This diff enables passing data object by reference between solids (use Address created in D4579 as the internal representation)
The info we need to pass data (set and get intermediates)
- a write/read method (this diff)
- a path where the object will be loaded from or materialized to (D4579)
- the object
1) write/read method
write
- object_store.set_object(path, obj, serialization_strategy)
- dagster_type.materializer.materialize_runtime_values(context, config_value, obj)
read
- object_store.get_object(path, serialization_strategy)
- dagster_type.loader.construct_from_config_value(context, config_value)
so the processing priority could be
- use dagster_type.materializer/loader to handle set/get intermediates if config_value is either configured in solid_config (see _create_output_materializations) or provided through Output(value, address=Address(config_value)) (see _set_intermediates)
- limitation 1: materializer and loader have to be paired -- i think pairing materializer and loader makes sense as they are essentially serialization and deserialization in serialization_strategy, which also means there's an opportunity to merge the serialization_strategy and materializer/loader.

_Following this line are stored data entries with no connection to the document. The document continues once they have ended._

Ti 0.218 10.634 7.946
Ti 1.905 8.315 8.035
O 1.501 6.431 8.122
O 5.313 14.867 8.261
O 1.806 1.93 8.353
O 0.555 12.331 8.528
O 1.847 14.855 8.581
Ti 5.206 16.704 8.626
O 5.528 10.353 8.652
O 5.167 6.27 8.835
Sc 4.899 8.347 8.797
Sc 1.851 16.9 8.889
Ti 3.139 5.773 9.114
O 1.543 9.984 9.097
O 6.484 3.797 9.446
Ti 0.028 6.041 9.39
O 3.439 12.087 9.369
Sc 0.153 14.131 9.372
Sc 3.625 14.129 9.373
O 6.872 16.637 9.431
O 3.659 16.263 9.481
O 0.077 7.921 9.552
O 3.052 7.806 9.654
O 3.645 3.094 9.849
Sc 1.536 2.957 10.228
O 1.724 5.031 10.171
Ti 1.902 11.445 10.233
O 5.044 0.933 10.529
Ti 5.37 2.866 10.477
Sc 4.992 11.269 10.531
O 5.393 13.388 10.583
O 1.994 0.689 10.832
O 5.027 9.165 10.814
O 1.466 13.141 10.816
O 3.786 6.001 11.159
O 6.68 6.039 11.274
Ti 6.766 0.183 11.443
O 0.035 2.128 11.366
O 0.322 10.73 11.442
Ti 3.618 16.797 11.415
Sc 6.829 8.604 11.522
O 3.054 10.805 11.531
O 3.287 14.962 11.515
O 0.627 15.386 11.52
Sc 3.545 8.142 11.644
O 5.049 3.54 12.177
O 5.295 16.181 12.287
Sc 1.56 5.578 12.439
Ti 5.097 5.569 12.354
Ti 1.642 14.154 12.384
O 1.807 3.531 12.469
O 1.681 7.743 12.466
Sc 5.056 14.002 12.475
O 5.161 7.405 12.841
O 5.169 11.657 12.758
O 3.31 0.63 13.155
O 0.187 13.231 13.238
O 3.198 13.191 13.248
O 0.225 0.577 13.278
O 0.225 5.065 19.575
O 0.187 9.337 19.615
O 3.198 9.377 19.605
O 3.31 5.012 19.698
O 5.161 15.163 20.012
O 5.169 10.911 20.094
Sc 1.56 0.064 20.413
O 1.807 2.111 20.383
Sc 5.056 8.566 20.378
O 1.681 14.825 20.386
Ti 5.097 0.073 20.498
Ti 1.642 8.414 20.468
O 5.295 6.387 20.566
O 5.049 2.102 20.675
Sc 3.545 14.426 21.209
O 0.627 7.182 21.333
O 3.287 7.606 21.337
O 3.054 11.763 21.321
Sc 6.829 13.964 21.331
Ti 6.766 5.459 21.409
Ti 3.618 5.771 21.438
O 0.322 11.838 21.411
O 0.035 3.513 21.487
O 6.68 16.528 21.579
O 3.786 16.567 21.694
O 1.994 4.953 22.021
O 1.466 9.427 22.036
O 5.027 13.403 22.039
O 5.044 4.709 22.323
O 5.393 9.179 22.269
Sc 4.992 11.298 22.322
Ti 5.37 2.776 22.375
Sc 1.536 2.685 22.624
Ti 1.902 11.123 22.62
O 1.724 0.611 22.681
O 3.645 2.548 23.003
O 3.052 14.762 23.199
O 0.077 14.647 23.301
O 6.484 1.845 23.406
O 6.872 5.931 23.422
O 3.659 6.305 23.371
Sc 0.153 8.437 23.481
Sc 3.625 8.439 23.479
O 3.439 10.48 23.484
Ti 0.028 16.527 23.462
Ti 3.139 16.795 23.739
O 1.543 12.583 23.755
Sc 1.851 5.668 23.964
O 5.167 16.297 24.017
Sc 4.899 14.221 24.056
Ti 5.206 5.864 24.227
O 5.528 12.215 24.201
O 1.847 7.713 24.271
O 0.555 10.237 24.325
O 1.806 3.712 24.5
O 5.313 7.701 24.591
O 1.501 16.136 24.731
Ti 1.905 14.253 24.818
Ti 0.218 11.934 24.906
Sc 3.51 2.906 24.998
O 3.362 0.973 25.118
O 4.715 4.532 25.307
O 3.493 14.086 25.538
O 0.686 13.343 25.965

A (210) slab (112 O, 32 Sc and 32 Ti atoms), relaxed in r2SCAN+rVV10 with the first 62 atoms held:
176
Lattice="9.7722 0 0 -4.8861 10.9256 0 0 0 32.381" pbc="T T F"
O -1.222 9.45 13.132
O 1.222 8.96 13.296
O 0.856 3.824 13.459
O 3.665 3.824 13.459
O 6.473 3.824 13.459
O -3.665 9.614 13.623
O 3.665 9.123 13.786
Ti 0 2.185 14.005
Sc 4.886 2.185 14.005
Sc -2.443 7.648 14.005
Ti 2.443 7.648 14.005
O 1.222 6.173 14.225
O -1.222 5.682 14.388
O 3.299 0.546 14.552
O 6.108 0.546 14.552
O 8.916 0.546 14.552
O 3.665 6.336 14.715
O 6.108 5.846 14.879
Sc 2.443 4.37 15.098
Ti 7.329 4.37 15.098
Sc 0 9.833 15.098
Ti 4.886 9.833 15.098
O -1.222 2.895 15.317
O 1.222 2.404 15.481
O -1.222 8.194 15.644
O 1.587 8.194 15.644
O 5.742 8.194 15.644
O 6.108 3.059 15.808
O 3.665 2.568 15.971
Ti 2.443 1.093 16.19
Sc 7.329 1.093 16.19
Sc 0 6.555 16.19
Ti 4.886 6.555 16.19
O -3.665 10.543 16.41
O 3.665 10.052 16.573
O -1.587 4.917 16.737
O 1.222 4.917 16.737
O 4.03 4.917 16.737
O -1.222 10.706 16.9
O 1.222 10.216 17.064
Sc 0 3.278 17.283
Ti 4.886 3.278 17.283
Sc -2.443 8.74 17.283
Ti 2.443 8.74 17.283
O 3.665 7.265 17.502
O 6.108 6.775 17.666
O 1.587 1.639 17.829
O 5.742 1.639 17.829
O 8.551 1.639 17.829
O 1.222 7.429 17.993
O -1.222 6.938 18.156
Sc 0 0 18.376
Ti 4.886 0 18.376
Ti -2.443 5.463 18.376
Sc 2.443 5.463 18.376
O 6.108 3.988 18.595
O 3.665 3.497 18.758
O -3.665 9.287 18.922
O -0.856 9.287 18.922
O 3.299 9.287 18.922
O -1.222 4.151 19.085
O 1.222 3.66 19.249
O 1.4 1.056 6.899
O 4.998 9 7.434
Ti -4.748 10.889 7.47
O 8.271 0.762 7.647
Sc 7.214 5.117 7.744
O 3.156 3.522 7.779
O 5.383 5.959 7.82
O -1.097 3.712 7.942
O -1.987 8.746 8.071
O 6.131 3.5 8.209
O 0.878 9.193 8.235
Ti 7.539 2.221 8.52
Sc 2.28 1.843 8.555
Ti 4.794 7.604 8.585
Ti 4.402 4.205 8.773
Sc -0.217 7.789 8.868
O 1.042 6 9.051
O 0.749 0.156 9.167
O -1.613 6.01 9.196
O 6.193 1.061 9.302
O 3.244 8.109 9.383
O 3.388 0.355 9.451
Ti -2.568 9.594 9.462
Sc 1.971 9.838 9.6
Sc -0.09 4.416 9.7
O 3.793 5.641 9.766
O 5.884 8.018 10.015
O 8.243 2.492 10.164
O 1.192 2.708 10.159
O 4.032 2.916 10.154
Ti 2.326 6.521 10.359
Ti 4.781 1.179 10.492
O -1.374 8.57 10.478
O 1.141 8.018 10.618
Sc 0.032 1.057 10.965
Sc -2.427 6.528 10.982
O 6.08 4.805 11.149
O 0.605 10.429 11.182
O -3.39 10.276 11.323
O 3.575 10.417 11.311
O 1.459 5.184 11.466
O -1.15 4.669 11.563
Ti 7.111 3.37 11.744
Sc 2.347 3.118 11.884
Ti 0.021 8.795 11.871
O 6.051 1.822 12.004
Sc 4.865 8.82 11.994
O 3.602 1.363 12.139
O 3.364 7.039 12.204
O -0.872 7.063 12.371
O 6.091 7.154 12.53
O 8.489 2.034 12.584
O 1.198 1.464 12.682
Ti -2.39 10.877 12.802
Sc 7.362 0.231 12.875
Ti 0.075 5.46 12.868
Sc 4.897 5.555 13.03
Sc 4.886 7.586 19.299
Sc 7.333 2.082 19.491
Ti -0.002 7.627 19.475
O 3.713 0.8 19.68
Ti 2.46 2.311 19.659
O 6.174 0.23 19.881
O 3.578 6.029 20.002
O 6.423 6.054 19.969
O 0.705 5.989 20.092
O 8.593 0.344 20.174
O 1.261 0.903 20.198
Sc 4.927 4.36 20.317
Sc -2.261 9.991 20.428
O 1.292 8.42 20.501
Ti -0.133 4.232 20.594
Ti 2.517 9.836 20.793
O 6.079 2.795 20.972
O -1.436 7.925 20.953
O -0.854 2.58 21.165
O 3.217 2.904 21.3
Sc 5.074 1.048 21.537
O 5.66 7.869 21.46
Ti -0.008 0.91 21.573
Sc 2.072 6.59 21.591
Ti -2.59 6.69 21.591
O -1.402 5.188 21.748
O 3.263 8.32 21.896
O 1.064 4.437 22.048
O -3.707 10.228 21.962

- limitation 2: materializer/loader is tied to dagster type. if a user wants to utilize materializer/loader, they would need to write their own custom dagster type, which would introduce boilerplate and doesn't seem ideal.
- *will address this later in the stack to allow separating dagster type and materializer/loader. My rough thought is to put custom write/read method on Output or OutputDefinition [TODO 1]
- else, use object_store and Address(path) to handle intermediates, which will use serialization_strategy or default pickling as its write/read method. -- this also goes back to the previous point of potential refactor. but it doesn't seem critical so i'd like to punt to next iteration.
set/get intermediate logic in intermediate_storage would be
- write(address, obj) -> set_object event either
- object_store.set_object(path, obj, serialization_strategy) [TODO 2: user can specify which object_store to use per output/input]
- or dagster_type.materializer.materialize_runtime_values(context, config_value, obj) (get config_value via solid_config.outputs or Output of the current step)
- read(address) -> obj, get_object event either
- object_store.get_object(path, serialization_strategy) [TODO 2: user can specify which object_store to use per output/input]
- or dagster_type.loader.construct_from_config_value(context, config_value) (get config_value via solid_config.outputs or Output of the source step)
2) cross-run intermediates based on events
here we created new ObjectStoreOperation types:
- ObjectStoreOperationType.SET_EXTERNAL_OBJECT when an object is set externally (outside the intermediate dir)
- ObjectStoreOperationType.GET_EXTERNAL_OBJECT when an object is got externally (outside the intermediate dir)
we enabled cross-run intermediate storage using event logs (see instance.get_external_intermediates) to map step_output_handle->address and therefore enable pass by reference between runs (e.g. re-execution)
TODO
- Decouple dagster type and materializer/loader. My rough thought is to put custom write/read method on Output or OutputDefinition.
- Enable users to configure storage per output via object_store
- Currently users can configure a system-level or pipeline-level storage, but they are not able to get out-of-box support if they want to store intermediates to different storage in the same pipeline run.
- For example: a user wants to persist the output of solid_1 to local filesystem and upload the output of solid_2 to a dev s3 bucket.